PAGE TEXT –
Understaffing, burnout, high turnover
The report highlights understaffing as a key issue in the territory’s corrections service, particularly at NSCC.
Many employees said a lack of staff means officers can end up alone with inmates when they should not be, and sometimes emergency help is not available when needed.
“The prevailing view was that facility management always staffed at the minimum number, without consideration for increased work demands and short-notice absences which occurred daily,” the report states.
The corrections officer said NSCC had for several years often run below its minimum staffing capacity. They felt management did not want to pay for overtime or relief staff.
The report says staff are concerned that people in the corrections service’s northern recruitment training program are “being pushed through and graduated regardless of their performance” because of the “overwhelming need” for corrections officers.
Meanwhile, many worried that inadequate training means new employees aren’t prepared to work on the floor, adding there’s also a lack of refresher training.

PROBLEM SET –
A. List the three problems named in the heading of the text on corrections staffing.
B. According to the "prevailing view" quoted in the text on corrections staffing, at what level did facility management always staff?

INFORMATION SHOWN –
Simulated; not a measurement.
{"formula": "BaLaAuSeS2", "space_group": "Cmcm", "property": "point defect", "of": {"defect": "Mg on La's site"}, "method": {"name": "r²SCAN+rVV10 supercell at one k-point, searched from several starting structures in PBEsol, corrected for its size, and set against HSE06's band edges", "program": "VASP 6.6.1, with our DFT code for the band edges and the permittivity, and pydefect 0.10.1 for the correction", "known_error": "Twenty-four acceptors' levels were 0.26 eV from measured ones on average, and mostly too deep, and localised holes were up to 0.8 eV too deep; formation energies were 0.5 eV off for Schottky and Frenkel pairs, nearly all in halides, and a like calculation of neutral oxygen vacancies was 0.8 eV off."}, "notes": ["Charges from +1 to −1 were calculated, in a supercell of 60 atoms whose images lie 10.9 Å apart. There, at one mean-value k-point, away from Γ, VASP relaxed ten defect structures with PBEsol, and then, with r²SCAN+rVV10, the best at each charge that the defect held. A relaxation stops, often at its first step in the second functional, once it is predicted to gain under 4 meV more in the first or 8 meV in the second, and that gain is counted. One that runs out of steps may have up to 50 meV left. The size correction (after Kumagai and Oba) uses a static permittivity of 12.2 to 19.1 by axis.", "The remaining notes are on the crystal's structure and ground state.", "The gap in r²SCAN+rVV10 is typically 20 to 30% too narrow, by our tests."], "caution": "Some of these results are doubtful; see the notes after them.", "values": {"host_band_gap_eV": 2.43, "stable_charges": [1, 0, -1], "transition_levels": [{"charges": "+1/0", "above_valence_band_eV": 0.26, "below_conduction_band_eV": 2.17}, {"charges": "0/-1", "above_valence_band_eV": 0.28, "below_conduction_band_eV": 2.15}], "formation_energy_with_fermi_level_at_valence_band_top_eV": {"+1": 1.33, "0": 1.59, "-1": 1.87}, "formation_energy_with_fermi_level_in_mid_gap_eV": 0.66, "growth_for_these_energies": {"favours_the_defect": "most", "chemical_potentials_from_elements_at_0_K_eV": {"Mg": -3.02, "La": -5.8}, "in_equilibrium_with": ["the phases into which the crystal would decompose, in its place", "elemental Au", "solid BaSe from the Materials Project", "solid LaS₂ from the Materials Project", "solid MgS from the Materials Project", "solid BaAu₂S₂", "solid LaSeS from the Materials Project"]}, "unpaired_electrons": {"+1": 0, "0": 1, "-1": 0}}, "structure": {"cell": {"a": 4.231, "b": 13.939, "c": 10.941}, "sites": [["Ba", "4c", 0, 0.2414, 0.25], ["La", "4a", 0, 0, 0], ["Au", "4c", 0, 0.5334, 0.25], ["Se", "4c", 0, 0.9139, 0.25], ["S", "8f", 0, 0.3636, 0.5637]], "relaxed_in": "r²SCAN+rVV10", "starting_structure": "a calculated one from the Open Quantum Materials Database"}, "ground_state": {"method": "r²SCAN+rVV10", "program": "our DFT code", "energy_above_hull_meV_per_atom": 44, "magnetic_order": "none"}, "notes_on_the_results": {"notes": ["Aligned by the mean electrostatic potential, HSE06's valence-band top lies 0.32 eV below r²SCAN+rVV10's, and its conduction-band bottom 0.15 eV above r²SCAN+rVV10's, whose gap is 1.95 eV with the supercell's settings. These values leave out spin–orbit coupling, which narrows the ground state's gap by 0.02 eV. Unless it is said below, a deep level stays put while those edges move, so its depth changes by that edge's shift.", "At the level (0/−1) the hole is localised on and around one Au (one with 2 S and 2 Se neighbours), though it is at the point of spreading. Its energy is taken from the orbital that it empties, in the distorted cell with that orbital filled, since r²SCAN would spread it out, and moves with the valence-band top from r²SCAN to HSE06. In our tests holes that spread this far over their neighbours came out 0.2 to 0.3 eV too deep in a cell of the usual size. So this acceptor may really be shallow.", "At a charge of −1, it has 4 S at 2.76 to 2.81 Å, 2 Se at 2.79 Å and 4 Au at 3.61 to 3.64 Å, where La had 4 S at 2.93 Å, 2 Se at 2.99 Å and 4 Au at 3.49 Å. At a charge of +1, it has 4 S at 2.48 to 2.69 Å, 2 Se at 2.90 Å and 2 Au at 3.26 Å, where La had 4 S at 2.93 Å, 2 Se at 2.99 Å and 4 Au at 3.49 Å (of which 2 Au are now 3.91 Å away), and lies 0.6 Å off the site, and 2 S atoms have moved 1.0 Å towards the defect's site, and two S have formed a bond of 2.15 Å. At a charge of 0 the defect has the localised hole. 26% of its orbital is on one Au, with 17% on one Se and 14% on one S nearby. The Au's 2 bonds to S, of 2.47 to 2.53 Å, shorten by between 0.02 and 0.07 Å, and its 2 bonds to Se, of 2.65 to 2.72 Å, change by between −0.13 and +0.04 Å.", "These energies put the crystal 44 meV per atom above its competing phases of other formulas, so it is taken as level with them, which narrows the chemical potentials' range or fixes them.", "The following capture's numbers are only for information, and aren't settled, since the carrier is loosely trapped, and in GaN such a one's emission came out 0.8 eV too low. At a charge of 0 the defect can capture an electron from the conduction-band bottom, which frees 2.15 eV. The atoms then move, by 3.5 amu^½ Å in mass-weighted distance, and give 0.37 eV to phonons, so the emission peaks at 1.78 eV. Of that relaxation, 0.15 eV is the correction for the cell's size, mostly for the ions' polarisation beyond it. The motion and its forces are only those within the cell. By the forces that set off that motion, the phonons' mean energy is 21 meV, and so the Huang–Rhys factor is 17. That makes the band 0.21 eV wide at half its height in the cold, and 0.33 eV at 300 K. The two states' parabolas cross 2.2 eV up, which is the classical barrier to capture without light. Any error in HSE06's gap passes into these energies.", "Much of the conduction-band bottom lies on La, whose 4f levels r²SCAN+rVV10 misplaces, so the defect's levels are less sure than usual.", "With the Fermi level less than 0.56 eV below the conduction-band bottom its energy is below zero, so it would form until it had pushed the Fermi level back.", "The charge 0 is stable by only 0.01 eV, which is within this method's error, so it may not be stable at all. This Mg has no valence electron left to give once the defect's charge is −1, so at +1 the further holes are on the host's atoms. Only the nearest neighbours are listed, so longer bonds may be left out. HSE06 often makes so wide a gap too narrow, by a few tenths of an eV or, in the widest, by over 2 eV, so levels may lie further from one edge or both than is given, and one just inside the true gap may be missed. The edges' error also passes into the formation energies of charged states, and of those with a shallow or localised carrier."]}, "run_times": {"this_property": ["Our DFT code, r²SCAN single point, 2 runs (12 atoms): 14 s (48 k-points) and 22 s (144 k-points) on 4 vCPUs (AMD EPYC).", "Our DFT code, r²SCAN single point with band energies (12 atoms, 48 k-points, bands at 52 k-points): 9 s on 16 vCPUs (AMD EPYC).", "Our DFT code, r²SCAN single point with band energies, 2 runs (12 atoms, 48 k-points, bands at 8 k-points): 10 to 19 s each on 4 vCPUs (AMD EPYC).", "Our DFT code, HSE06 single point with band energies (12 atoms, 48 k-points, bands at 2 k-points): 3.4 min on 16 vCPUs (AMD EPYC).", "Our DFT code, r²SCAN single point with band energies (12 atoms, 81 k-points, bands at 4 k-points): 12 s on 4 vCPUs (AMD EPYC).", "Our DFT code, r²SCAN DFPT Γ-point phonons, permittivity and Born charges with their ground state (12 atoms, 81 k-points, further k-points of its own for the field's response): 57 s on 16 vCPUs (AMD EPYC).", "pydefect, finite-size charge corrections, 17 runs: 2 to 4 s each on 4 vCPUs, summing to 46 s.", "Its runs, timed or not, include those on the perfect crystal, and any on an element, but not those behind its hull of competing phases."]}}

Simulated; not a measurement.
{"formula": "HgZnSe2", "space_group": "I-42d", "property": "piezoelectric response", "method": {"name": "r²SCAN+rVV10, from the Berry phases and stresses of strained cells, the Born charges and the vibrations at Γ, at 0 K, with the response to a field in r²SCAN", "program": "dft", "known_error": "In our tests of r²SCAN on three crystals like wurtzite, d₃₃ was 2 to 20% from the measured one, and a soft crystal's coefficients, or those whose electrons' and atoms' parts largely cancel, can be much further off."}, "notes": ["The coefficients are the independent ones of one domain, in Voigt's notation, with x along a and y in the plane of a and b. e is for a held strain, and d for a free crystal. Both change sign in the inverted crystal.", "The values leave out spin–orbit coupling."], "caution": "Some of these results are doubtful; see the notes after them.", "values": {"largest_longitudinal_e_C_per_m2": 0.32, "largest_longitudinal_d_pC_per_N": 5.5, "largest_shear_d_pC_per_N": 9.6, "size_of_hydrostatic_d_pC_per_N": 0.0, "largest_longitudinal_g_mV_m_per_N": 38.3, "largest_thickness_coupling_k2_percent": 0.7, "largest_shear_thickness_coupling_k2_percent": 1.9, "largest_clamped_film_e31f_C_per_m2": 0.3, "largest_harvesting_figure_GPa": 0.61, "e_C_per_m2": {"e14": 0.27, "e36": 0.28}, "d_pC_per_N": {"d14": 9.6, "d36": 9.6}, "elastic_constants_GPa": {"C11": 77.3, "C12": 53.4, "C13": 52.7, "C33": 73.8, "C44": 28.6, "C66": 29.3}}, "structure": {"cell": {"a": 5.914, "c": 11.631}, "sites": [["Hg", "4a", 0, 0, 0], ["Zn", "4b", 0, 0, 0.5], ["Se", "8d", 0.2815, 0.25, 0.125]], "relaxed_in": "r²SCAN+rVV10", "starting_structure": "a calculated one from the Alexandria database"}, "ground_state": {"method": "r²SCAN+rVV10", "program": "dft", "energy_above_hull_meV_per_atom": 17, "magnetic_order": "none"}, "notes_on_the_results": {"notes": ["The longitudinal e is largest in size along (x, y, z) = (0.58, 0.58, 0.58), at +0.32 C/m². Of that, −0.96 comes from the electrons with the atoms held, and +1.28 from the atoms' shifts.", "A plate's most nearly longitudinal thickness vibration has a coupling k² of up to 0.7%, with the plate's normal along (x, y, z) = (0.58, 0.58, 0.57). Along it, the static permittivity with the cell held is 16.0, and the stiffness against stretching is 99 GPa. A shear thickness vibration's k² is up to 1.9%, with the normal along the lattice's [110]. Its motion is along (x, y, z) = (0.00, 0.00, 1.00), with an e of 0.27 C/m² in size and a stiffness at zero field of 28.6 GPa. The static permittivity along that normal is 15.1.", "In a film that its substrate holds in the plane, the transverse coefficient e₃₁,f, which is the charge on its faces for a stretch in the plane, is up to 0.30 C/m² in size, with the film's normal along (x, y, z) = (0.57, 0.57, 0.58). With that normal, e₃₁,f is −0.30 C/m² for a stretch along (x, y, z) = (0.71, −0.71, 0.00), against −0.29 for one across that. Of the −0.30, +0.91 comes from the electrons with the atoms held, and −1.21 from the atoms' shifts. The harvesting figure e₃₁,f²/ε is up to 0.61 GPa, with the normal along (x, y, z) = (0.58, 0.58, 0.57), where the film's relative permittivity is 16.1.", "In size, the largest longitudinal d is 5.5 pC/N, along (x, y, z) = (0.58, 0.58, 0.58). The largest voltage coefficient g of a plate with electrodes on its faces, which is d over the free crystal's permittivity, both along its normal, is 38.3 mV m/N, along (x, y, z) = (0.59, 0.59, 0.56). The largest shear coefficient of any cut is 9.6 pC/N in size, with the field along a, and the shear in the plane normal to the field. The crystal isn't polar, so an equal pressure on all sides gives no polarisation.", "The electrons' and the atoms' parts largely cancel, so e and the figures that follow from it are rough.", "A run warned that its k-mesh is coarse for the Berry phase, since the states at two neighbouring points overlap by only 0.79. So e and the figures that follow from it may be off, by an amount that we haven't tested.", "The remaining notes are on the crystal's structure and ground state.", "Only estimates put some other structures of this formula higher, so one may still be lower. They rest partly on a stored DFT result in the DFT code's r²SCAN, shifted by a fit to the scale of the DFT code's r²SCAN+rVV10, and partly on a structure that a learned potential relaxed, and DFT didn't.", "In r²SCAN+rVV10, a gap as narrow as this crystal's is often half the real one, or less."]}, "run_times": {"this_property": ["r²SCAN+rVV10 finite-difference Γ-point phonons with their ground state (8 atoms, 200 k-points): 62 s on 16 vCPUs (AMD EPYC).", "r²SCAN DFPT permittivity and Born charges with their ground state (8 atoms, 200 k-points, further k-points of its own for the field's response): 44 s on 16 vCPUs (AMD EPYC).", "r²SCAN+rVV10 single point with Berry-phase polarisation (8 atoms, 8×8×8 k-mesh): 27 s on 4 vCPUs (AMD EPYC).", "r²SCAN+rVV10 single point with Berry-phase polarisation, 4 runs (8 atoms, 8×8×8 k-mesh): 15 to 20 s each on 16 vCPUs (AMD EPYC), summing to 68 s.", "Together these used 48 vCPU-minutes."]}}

PER-TASK OUTPUTS –
A.
- Understaffing
- Burnout
- High turnover

B. At the minimum number.